→ **EXCERPT PROVIDED**:
Tuesday, September 18, 2018

Belva and Enrique Veláquez: 26 years of calendars, continuity, and community

1994 Calendar
Artists Belva and Enrique Velázquez moved here from Guadalajara in 1989. While Enrique studied art in Guadalajara, Belva studied art in Colorado. She loves calendars, remarking that, because the weather here is so consistent, “They remind me of what month we’re in." When she went looking for a calendar, she couldn’t find one, so she rounded up some of Enrique’s pen and ink drawings and designed a calendar for 1994.

That first calendar had its issues. It was delivered as a stack of individual sheets, uncollated, unbound.  Belva collated, stapled and drilled the hanging holes in each of the 1,000 calendars she had ordered.  She even did all the caligraphy.
After listening to their many customers requests, in 2000 she designed a color calendar and began to do half of the images herself. The calendars capture the quiet beauty and every day life of the Lake Chapala area. They also list Mexico, US, and Canadian holidays, Jewish holidays and the new and full-moon.

→ **THE TASK**:
Check each statement against the calendar article above, answering yes if it agrees and no if it does not, and quote the deciding words exactly.
1. Enrique studied art in Colorado.
2. The first calendar arrived as loose sheets that had not been bound.
3. The calendars list Canadian holidays.

→ **DATA EXTRACTS**:

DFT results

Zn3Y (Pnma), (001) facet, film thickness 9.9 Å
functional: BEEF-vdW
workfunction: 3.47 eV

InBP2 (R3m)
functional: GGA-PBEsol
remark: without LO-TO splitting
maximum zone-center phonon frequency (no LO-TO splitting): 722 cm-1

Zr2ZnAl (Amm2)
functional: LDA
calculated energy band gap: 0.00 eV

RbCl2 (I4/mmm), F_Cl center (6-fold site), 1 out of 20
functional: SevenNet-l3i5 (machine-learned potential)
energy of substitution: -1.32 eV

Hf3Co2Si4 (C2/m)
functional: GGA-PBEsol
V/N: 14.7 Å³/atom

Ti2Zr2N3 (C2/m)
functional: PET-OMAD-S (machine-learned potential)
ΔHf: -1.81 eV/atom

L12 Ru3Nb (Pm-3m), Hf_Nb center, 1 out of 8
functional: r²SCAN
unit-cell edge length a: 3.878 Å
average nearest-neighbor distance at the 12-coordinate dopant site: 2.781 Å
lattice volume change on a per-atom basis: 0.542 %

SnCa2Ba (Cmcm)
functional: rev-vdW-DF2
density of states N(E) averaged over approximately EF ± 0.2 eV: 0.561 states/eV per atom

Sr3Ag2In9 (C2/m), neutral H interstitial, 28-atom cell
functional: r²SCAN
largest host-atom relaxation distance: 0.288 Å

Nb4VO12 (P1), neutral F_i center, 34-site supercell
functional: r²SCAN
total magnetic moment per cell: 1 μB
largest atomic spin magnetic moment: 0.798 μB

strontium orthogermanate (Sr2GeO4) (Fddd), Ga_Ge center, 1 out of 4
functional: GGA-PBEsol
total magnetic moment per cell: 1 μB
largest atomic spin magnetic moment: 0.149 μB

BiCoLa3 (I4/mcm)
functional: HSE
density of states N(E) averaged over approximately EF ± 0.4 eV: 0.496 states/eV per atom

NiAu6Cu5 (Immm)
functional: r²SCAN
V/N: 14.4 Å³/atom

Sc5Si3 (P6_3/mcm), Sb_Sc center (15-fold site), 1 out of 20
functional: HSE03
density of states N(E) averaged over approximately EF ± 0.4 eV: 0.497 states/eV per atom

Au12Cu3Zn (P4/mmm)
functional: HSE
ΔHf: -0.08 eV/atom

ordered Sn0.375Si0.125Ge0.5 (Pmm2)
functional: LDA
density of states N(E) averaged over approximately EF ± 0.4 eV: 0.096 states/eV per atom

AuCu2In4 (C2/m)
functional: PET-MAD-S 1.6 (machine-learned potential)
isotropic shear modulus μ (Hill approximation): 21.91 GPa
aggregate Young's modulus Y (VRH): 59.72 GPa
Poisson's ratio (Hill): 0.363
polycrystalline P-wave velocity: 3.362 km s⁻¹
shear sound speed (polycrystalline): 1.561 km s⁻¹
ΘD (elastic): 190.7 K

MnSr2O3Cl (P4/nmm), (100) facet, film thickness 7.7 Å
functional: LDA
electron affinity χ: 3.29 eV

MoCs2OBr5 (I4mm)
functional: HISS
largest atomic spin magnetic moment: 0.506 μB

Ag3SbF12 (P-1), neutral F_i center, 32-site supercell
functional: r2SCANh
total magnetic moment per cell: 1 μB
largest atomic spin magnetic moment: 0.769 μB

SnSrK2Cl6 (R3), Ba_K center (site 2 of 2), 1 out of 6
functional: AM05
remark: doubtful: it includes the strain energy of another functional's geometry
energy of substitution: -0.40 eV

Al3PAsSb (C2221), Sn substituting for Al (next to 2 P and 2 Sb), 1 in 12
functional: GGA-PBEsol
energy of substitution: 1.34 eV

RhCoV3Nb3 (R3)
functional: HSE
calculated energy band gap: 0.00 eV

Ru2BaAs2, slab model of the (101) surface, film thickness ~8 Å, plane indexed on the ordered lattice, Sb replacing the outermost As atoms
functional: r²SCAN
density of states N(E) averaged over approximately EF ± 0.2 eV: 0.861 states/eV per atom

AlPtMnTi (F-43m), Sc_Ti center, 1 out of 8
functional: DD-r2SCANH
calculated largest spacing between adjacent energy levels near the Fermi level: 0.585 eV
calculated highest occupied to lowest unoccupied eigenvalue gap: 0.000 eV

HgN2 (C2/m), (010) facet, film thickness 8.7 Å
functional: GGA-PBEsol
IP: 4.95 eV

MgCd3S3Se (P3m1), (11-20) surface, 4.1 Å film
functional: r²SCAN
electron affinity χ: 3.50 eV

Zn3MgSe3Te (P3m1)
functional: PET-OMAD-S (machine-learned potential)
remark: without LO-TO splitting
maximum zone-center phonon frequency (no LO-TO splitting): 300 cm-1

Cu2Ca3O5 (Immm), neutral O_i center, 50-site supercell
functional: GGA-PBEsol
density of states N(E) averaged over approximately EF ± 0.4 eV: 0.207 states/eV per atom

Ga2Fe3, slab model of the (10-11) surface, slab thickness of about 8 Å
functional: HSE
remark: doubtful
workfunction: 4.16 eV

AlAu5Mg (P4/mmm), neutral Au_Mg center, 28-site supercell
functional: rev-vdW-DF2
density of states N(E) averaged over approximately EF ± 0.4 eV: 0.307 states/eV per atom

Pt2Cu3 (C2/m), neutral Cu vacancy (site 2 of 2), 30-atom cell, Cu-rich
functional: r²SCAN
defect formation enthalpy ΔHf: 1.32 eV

* * *

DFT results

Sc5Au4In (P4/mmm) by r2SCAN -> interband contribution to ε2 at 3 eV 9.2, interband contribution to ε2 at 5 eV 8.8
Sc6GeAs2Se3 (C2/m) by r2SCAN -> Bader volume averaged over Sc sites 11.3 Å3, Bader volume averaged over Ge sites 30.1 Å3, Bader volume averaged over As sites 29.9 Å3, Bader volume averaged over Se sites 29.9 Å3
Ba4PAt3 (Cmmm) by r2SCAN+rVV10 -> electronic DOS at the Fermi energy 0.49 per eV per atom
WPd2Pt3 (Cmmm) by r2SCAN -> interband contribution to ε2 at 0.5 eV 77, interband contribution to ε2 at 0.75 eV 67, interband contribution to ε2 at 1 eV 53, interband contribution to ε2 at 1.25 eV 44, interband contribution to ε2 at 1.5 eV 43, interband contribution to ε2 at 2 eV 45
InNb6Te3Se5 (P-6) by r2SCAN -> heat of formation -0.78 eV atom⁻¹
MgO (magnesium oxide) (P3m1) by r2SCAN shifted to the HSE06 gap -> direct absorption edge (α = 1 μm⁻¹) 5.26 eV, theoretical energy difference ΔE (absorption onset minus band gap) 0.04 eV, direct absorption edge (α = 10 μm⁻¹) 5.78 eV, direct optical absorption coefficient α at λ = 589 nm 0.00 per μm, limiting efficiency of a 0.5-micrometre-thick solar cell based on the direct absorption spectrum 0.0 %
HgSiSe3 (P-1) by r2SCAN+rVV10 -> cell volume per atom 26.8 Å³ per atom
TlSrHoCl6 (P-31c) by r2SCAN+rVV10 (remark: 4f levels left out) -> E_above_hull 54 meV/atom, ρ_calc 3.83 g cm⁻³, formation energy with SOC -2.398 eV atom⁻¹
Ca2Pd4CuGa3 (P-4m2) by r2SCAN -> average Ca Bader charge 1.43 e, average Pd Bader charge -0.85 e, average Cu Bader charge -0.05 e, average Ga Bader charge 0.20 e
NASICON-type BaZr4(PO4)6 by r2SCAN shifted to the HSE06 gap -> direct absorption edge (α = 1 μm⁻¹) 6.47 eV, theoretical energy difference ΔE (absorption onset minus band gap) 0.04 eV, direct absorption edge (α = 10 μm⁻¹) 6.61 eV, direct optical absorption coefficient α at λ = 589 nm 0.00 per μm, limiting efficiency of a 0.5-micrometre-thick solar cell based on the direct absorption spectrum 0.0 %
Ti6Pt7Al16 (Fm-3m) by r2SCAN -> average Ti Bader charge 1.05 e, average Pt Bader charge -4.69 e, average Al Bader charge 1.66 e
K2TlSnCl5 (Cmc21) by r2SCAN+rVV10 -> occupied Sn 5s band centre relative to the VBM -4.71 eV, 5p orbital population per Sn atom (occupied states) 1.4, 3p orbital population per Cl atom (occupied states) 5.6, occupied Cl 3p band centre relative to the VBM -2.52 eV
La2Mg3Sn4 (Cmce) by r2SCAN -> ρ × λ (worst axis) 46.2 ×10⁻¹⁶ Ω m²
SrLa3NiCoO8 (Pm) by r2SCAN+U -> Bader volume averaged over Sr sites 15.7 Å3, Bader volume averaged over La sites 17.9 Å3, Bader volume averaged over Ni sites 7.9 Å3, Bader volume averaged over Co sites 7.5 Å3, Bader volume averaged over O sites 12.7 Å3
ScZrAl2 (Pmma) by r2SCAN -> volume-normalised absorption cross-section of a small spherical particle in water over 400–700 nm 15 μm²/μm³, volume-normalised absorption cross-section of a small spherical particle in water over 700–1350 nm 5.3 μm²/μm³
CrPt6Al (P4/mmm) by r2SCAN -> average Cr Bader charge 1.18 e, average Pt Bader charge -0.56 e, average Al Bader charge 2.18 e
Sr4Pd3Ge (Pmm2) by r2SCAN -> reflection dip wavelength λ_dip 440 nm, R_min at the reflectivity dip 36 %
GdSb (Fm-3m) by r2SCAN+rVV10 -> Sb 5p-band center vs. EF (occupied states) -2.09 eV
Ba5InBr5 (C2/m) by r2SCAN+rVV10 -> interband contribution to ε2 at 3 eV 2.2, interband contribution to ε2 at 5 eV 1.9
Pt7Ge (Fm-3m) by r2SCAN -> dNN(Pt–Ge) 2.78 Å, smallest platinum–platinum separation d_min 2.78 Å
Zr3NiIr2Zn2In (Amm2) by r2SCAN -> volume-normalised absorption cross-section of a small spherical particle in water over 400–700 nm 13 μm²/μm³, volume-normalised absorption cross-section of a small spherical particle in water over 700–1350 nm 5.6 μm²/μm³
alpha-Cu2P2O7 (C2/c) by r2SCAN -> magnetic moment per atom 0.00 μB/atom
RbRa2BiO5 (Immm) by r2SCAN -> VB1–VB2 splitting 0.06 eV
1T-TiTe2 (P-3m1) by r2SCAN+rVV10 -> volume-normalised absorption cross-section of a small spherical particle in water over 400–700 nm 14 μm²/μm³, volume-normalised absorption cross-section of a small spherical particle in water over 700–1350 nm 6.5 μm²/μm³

* * *

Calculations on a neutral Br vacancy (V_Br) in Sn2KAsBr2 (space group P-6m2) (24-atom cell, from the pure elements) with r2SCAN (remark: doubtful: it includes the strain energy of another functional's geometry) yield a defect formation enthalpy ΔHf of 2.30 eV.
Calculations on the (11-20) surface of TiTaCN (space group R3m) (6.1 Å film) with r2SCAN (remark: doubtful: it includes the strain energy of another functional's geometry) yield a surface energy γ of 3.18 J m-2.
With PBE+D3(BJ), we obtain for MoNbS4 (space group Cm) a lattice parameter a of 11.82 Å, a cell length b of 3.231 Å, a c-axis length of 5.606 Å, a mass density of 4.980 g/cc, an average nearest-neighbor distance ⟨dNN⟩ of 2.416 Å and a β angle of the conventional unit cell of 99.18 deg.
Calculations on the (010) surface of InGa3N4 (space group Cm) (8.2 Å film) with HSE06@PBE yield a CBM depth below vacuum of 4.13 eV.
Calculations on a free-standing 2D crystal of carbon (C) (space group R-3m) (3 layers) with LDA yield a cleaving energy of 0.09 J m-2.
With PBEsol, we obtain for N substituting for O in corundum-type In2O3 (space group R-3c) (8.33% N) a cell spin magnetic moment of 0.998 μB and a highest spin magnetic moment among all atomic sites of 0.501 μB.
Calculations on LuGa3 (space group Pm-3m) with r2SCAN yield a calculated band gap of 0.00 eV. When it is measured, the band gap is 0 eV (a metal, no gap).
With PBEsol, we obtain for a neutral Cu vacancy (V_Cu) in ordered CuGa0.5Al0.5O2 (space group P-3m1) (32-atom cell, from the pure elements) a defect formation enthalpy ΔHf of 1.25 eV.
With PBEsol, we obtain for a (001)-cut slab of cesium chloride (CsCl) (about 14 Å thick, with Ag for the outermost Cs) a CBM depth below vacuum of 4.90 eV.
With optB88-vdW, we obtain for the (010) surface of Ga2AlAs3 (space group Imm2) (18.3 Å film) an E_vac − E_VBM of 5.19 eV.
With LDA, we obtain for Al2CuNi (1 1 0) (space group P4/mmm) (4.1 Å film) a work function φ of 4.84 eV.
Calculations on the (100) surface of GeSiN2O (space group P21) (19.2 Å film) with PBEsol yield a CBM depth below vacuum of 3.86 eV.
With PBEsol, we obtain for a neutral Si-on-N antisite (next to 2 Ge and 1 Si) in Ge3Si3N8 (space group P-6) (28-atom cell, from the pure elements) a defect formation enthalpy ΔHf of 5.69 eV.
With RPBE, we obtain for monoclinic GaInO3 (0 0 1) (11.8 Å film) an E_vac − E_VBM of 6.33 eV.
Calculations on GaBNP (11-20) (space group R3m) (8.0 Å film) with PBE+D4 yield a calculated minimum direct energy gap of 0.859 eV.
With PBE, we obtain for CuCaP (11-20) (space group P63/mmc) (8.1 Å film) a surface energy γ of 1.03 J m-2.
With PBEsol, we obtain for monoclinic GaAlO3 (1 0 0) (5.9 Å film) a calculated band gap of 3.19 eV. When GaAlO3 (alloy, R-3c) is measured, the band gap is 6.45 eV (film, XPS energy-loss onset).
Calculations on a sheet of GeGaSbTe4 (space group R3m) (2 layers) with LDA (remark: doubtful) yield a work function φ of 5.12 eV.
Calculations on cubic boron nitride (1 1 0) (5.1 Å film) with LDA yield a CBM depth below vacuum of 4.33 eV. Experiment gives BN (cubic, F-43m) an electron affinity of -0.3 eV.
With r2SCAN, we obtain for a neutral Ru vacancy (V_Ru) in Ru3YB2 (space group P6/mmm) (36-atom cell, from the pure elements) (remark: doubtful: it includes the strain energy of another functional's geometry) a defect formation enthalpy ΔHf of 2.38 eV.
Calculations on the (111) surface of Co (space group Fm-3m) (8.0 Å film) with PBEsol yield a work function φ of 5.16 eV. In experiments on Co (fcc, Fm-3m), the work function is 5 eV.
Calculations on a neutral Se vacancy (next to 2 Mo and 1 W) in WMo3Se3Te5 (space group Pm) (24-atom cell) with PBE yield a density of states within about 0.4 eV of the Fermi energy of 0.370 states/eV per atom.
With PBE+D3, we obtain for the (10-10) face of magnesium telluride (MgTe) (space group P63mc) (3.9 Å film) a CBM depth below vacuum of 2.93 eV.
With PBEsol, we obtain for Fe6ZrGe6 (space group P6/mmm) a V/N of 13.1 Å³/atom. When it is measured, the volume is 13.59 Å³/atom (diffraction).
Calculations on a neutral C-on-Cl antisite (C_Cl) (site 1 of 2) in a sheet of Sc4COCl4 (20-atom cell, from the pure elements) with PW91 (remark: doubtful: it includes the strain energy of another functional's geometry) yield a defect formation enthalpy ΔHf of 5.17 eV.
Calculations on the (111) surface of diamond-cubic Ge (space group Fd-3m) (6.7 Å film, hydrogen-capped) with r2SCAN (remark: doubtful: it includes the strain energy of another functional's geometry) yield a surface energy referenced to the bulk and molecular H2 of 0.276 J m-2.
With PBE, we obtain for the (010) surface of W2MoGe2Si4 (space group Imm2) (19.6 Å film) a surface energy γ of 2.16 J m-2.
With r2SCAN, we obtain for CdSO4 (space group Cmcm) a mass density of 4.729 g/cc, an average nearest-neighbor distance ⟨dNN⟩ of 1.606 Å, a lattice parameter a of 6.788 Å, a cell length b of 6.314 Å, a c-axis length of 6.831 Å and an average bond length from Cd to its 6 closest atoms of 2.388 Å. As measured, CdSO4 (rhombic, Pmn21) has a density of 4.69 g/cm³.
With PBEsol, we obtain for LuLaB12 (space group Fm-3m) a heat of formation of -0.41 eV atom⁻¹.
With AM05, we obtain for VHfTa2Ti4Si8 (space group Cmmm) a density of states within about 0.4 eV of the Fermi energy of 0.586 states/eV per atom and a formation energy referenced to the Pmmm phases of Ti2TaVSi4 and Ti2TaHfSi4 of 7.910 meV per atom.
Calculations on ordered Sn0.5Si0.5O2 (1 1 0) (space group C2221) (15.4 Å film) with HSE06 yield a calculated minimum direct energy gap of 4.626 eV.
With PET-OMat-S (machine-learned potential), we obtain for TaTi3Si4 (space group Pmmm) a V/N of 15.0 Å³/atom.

→ **ANSWER FOR THE TASK**:
1. No: "Enrique studied art in Guadalajara"
2. Yes: "It was delivered as a stack of individual sheets, uncollated, unbound."
3. Yes: "They also list Mexico, US, and Canadian holidays"